Average per-pound selling prices for high, low and linear low density PE are up 3 cents per pound since April 1. Producers had been seeking 6 cents, but split the move into 3 cents for April 1 and 3 cents for May 1, market sources said.
Prices for ethylene feedstock have been influenced by crude oil futures prices, which have blown through historic barriers and have flirted with the $120 per-barrel mark. Those prices had been less than $85 in late January. Natural gas, used to make a majority of North American PE, also is experiencing an unseasonal run-up, climbing from $8 per million British thermal units in early February to more than $10 per Btu in the last week.

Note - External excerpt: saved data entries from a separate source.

Simulation summary

Q: What does HSE06 give for Ca5Pb4Al (P4/mmm) (at 0.5 GPa)?
A: The density of states within about 0.2 eV of the Fermi level is 0.323 states/eV per atom.

Q: What does TM give for MoFe5 (P-62m) (remark: doubtful)?
A: The formation energy is 0.17 eV per atom.

Q: What does PBEsol+SOC give for CeCoAs2 (cerium cobalt arsenide) (P4/nmm) (remark: doubtful: the average over energy may be far from the value at the Fermi level itself, and can even change the other way)?
A: The density of states within about 0.2 eV of the Fermi level is 1.167 states/eV per atom.

In the lab, unstrained SnBr2 (Pnma) shows a band gap of 3.5 eV (single crystal, 300 K, optical absorption).
Task: estimate the evGW@r2SCAN result for SnBr2 (tin bromide) (Pnma) (under uniaxial strain of +1.5% in the [001] direction).
Answer: calculated smallest direct gap 3.823 eV

Task: estimate the r2SCAN result for Fe2IrAl3 (P4/mmm).
Answer: calculated band gap 0.00 eV

Task: estimate the PET-OMAD-S (machine-learned potential) result for Cd3Be2Se4Te (Imm2).
Answer: volume 23.9 Å³ per atom

Q: What does PBEsol give for intermetallic MnCoPt2Ni2 (P2/m)?
A: The magnetic moment is 1.11 μB per atom.

Task: estimate the PBEsol result for intermetallic Ir2PtMn (Pmmm) (in the unit cell of Co2PtMn).
Answer: mean distance to the nearest neighbour 2.482 Å and mean distance from the Ir site to its 12 nearest neighbours 2.546 Å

First-principles data

Formula, Symmetry, Functional, Maximum atom-resolved spin moment [Bohr magnetons]
Cs2CuMnI6, I4/mmm, LDA+U, 4.306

Simulation summary

formula & symmetry & case & method & remark & result & experiment \\
\hline
Mo1 Nb2 Si1 Te6 & No. 62 & - & r2SCAN+rVV10 & - & calculated bandgap energy 0.6 eV & - \\
LiNbO3-type MgTiO3 & R3c & - & r2SCAN & - & magnetic moment 0.0 μB/atom & - \\
Fe1 Gd1 Ni4(001) surface & No. 51 & - & r2SCAN & - & work function 3.9 eV & - \\
Bi4 Co1 Mn7 Sb4 & No. 12 & - & r2SCAN & - & atomic volume 22 Å^3/atom & - \\
Bi3 Nb1 O7 & No. 4 & - & HSE06 & - & ε(0) 41 & Bi3 Nb1 O7 (tetragonal fluorite): static permittivity = 90 (ceramic, at microwave frequency) \\
Ge8 Sr1 & No. 164 & temperature: 300 & Boltzmann equation in PET-MAD, on a structure that the potential relaxed and DFT didn't & without scattering by electrons; metallic, and in good metals electrons carry most of the heat; the lattice part leaves out scattering by electrons, so may be too high & κph,b (300 K, MLIP + BTE) 12.25 W/(m·K); phonon thermal conductivity along the c axis at 300 K from the BTE with an ML potential 7.38 W/(m·K) & - \\
NbV3O6 & R3 & double counting: following, bands: r2scan, kelvin: 600, wavelength: 633 & r2SCAN+DMFT at 600 K with no U on the anions, paramagnetic, at long wavelengths & - & long-wavelength index of refraction from dynamical mean-field theory 2.89 & - \\
Na6 Ni3 Si34 & No. 166 & temperature: 300 & r2SCAN & - & Γ_4ph/Γ_total of heat-carrying phonons at 300 K (r2SCAN, BTE) 14.6 %; phonon mean free path at 50% cumulative lattice thermal conductivity at 300 K (BTE, r2SCAN) 91.7 nm & - \\
As2 Be3 Ge1 Na3 & No. 189 & - & r2SCAN & - & shear modulus of elasticity 27 GPa; modulus of elasticity 68 GPa & - \\
GeTeO5 & C2/c & (100) surface & r2SCAN & - & IP 9.3 eV & - \\
Ir1 Te3 & No. 14 & - & r2SCAN+rVV10 & - & mass per unit volume 9.36 g/cm^3; formation energy ΔEcp relative to the most competing phases 16 meV per atom; atomization energy per atom 4.05 eV atom⁻¹ & Ir1 Te3 (phase not stated): density = 9.5 g/cm³ (298 K) \\
double perovskite Sr2VMoO6 & - & - & r2SCAN & - & formation energy -2.9 eV atom⁻¹ & - \\
cubic double perovskite Sr2AlSbO6 & - & - & r2SCAN & - & incompressibility 177 GPa & - \\
B2 Ir2 La1 & No. 70 & - & SCAN & - & calculated bandgap energy 0.0 eV & - \\
Al9 Sb7 Te3 & No. 44 & - & r2SCAN+rVV10 & - & magnetic moment 0.0 μB/atom & - \\
Br19 Li1 Rb4 Sn8 Te1 & No. 3 & - & HSEsol & - & atomic volume 32 Å^3/atom & - \\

DFT results

| Compound | System | Theory | Remark | Result |
|---|---|---|---|---|
| the reaction HCOOH* → HCOO* + H* on Mo(110) precovered with 5.3 Cl per nm² | 1.12 nm² cell | optB88-vdW//rev-vdW-DF2 | the same calculation in rev-vdW-DF2 missed its lab check on clean surfaces' barriers; the layer rearranges into a higher form than its reference, and a lower one may exist; the barrier may be too high, as the path starts above the reactants' lowest state | reaction barrier measured from the adsorbed reactant 0.56 eV; reverse activation energy relative to the separately adsorbed products 1.85 eV |
| breakdown of CH₃N(CH)NH₂ already adsorbed on ruthenium (0001) into CH₃NCH* and NH₂* | - | r2SCAN+rVV10//rev-vdW-DF2 | the same calculation in rev-vdW-DF2 missed its lab check | reaction barrier measured from the adsorbed reactant 0.29 eV |
| C–H activation step 1,3-CHD(ad) → c-CH₂CHCHCHCHCH(ad) + H(ad) on iridium (111) | chd: 1,3-cyclohexadiene | optB88-vdW//rev-vdW-DF2 | the same calculation in rev-vdW-DF2 missed its lab check | reaction barrier measured from the adsorbed reactant 0.53 eV; E_TS relative to the gas-phase reactant -1.85 eV |
| the reaction Rh(cyclo[CCH2CH2CHCHCH2CH2CH])(EtCp)* → Rh(EtCp)* + cyclo[CCH2CH2CHCHCH2CH2CH]* on Rh(211) | - | RPBE//rev-vdW-DF2 | the saddle is mainly another motion than the bond's breaking | reaction barrier measured from the adsorbed reactant 1.00 eV |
| crystal | space group | system | observed | functional | remark | ionization potential [eV] |
|---|---|---|---|---|---|---|
| GeHfO4 | I-4m2, No. 119 | (100) face, 7.7 Å film | - | DFT-LDA | - | 7.02 |
| MgO | - | (110) face, 8.9 Å film | MgO (Fm-3m): ionisation energy = 9.1 eV (UPS) | r2SCAN meta-GGA | - | 4.84 |
| BiSbTe3 | R3m, No. 160 | free-standing 2D crystal, 1 layer | - | PBE+D3(BJ) | - | 5.09 |
| SeZn | - | (110) face, 7.9 Å film | ionisation energy = 6.82 eV ((110) face, photothreshold) | HSE06 hybrid DFT | - | 6.27 |
| GaSb | - | (110) face, 11.0 Å film | ionisation energy = 4.91 eV ((110) face) | DFT (PBE) | - | 4.50 |
| GaInSe3 | R3c, No. 161 | (11-20) face, 3.4 Å film | - | r2SCAN meta-GGA | - | 6.26 |
| double perovskite La2LiO6Ta | - | (010) face, 11.5 Å film | - | DFT (PBE) | - | 5.57 |
| In2SeS | R3m | sheet, 1 layer | - | DFT-LDA | doubtful | 6.32 |
| AgInS2 | Pna21 | (100) surface, 10.5 Å film | - | r2SCAN meta-GGA | - | 5.93 |
| BP | - | sheet | - | PBE+D3 | - | 5.11 |
| GaS | - | free-standing 2D crystal | - | DFT (PBE) | - | 6.05 |
| AsSbSeTe2 | R3m, No. 160 | free-standing 2D crystal, 1 layer | - | PW91 | doubtful | 4.81 |
| Ge2Sb4SeTe7 | Cm, No. 8 | free-standing 2D crystal, 1 layer | - | r2SCAN meta-GGA | doubtful | 4.59 |
| WMoTe4 | Cm | sheet, 1 layer | - | revPBE | - | 4.67 |
| ZrGeO4 | I41/a | (001) surface, 10.5 Å film | - | DFT (PBE) | - | 7.48 |
| chalcopyrite CuInSe2 | I-42d, No. 122 | (110) face, 4.1 Å film | CuInSe2 (I-42d): ionisation energy = 5.65 eV (single crystal, (011) face, photoelectron spectroscopy) | WC | - | 5.14 |
| alpha-quartz SiO2 | P3121 | (10-10) surface, 11.6 Å film | SiO2 (amorphous): ionisation energy = 9.4 eV | DFT (PBE) | - | 7.43 |
| t-HfO2 | - | (100) face, 9.0 Å film | - | r2SCAN meta-GGA | - | 5.29 |
| Sb3GaSe4Te2 | Cm | sheet, 2 layers | - | DFT-LDA | doubtful | 4.99 |
| F4Pb | I4/mmm, No. 139 | free-standing 2D crystal, 2 layers | - | PBE+D3(BJ) | - | 10.58 |
| 2H-CSi | - | (10-10) face, 13.4 Å film, hydrogen-capped | - | optB88-vdW | - | 5.04 |
| BiRb3 | - | film with its surfaces parallel to the (0001) planes, about 12 Å thick | - | WC | - | 2.16 |
| Hf2S8TiZr | C2/m, No. 12 | free-standing 2D crystal, 1 layer | - | DFT-LDA | - | 6.34 |
| MgTe | - | film with its surfaces parallel to the (10-10) planes, about 7 Å thick, with Se for the outermost Te | - | HSE06 hybrid DFT | - | 6.09 |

The PE hike comes even as North American processors are buying flat or less than they were a year ago. One California-based PE buyer said his firm is buying 5 percent less PE than it was at the same point in 2007.
``We're trying to fight [price increases], but the [PE] producers have done what they can to control supply,'' the buyer said. A recent 75-day outage at a Dow Chemical Co. plant in western Canada also limited supply, although the plant now is back in production, sources said.
``There's not a huge amount of buying or restocking right now,'' said Mike Burns, a PE market analyst with Resin Technology Inc. in Fort Worth, Texas. ``People mostly are buying as needed.''
Supplies of HDPE also are said to be tight because of strong export conditions.
According to a market source, exports are up 20 percent so far in 2008, after surging 40 percent in all of 2007. The interest comes from growing foreign markets and is partly a result of the weak U.S. dollar.
Outside Canada and Mexico, China was the top destination for U.S.-made HDPE in 2007, accounting for more than 7 percent of total HDPE trade. HDPE exports from the U.S. and Canada totaled more than 3 billion pounds in 2007, representing almost 17 percent of the region's total output.
PE results were off the charts for Nova Chemicals Corp. in the first quarter of 2008.
The Pittsburgh-based firm set a quarterly record with sales of 916 million pounds of PE - a jump of 14 percent from the first quarter of 2007. The company's pretax profit also doubled in the same comparison, going from $22 million to $44 million.
Nova's ``Alberta Advantage'' - the cost benefit it receives by sourcing natural gas from western Canada instead of the U.S. Gulf Coast - reached 21 cents per pound during the quarter.
In PP, prices climbed an average of 2 cents per pound in March and another 4 cents in April, according to several sources. Soaring costs of propylene monomer were cited as reasons, as high gasoline demand and prices pushed monomer into that market rather than into resin production.
Buyers also reported a slow sales market for PP, after domestic sales were up only 2 percent in 2007, according to the American Chemistry Council in Arlington, Va. As with HDPE, robust exports lifted the market to an overall U.S./Canadian PP growth rate of 5.2 percent. Outside of Canada and Mexico, China again was the top destination for U.S. PP in 2007, accounting for about 11 percent of the total.
Domestically, the leading PP growth market for 2007 was injection molded consumer products. Sales into that segment were up about 11 percent to just over 2.7 billion pounds.
PP makers now are seeking increases of 5 cents per pound set to take effect May 1.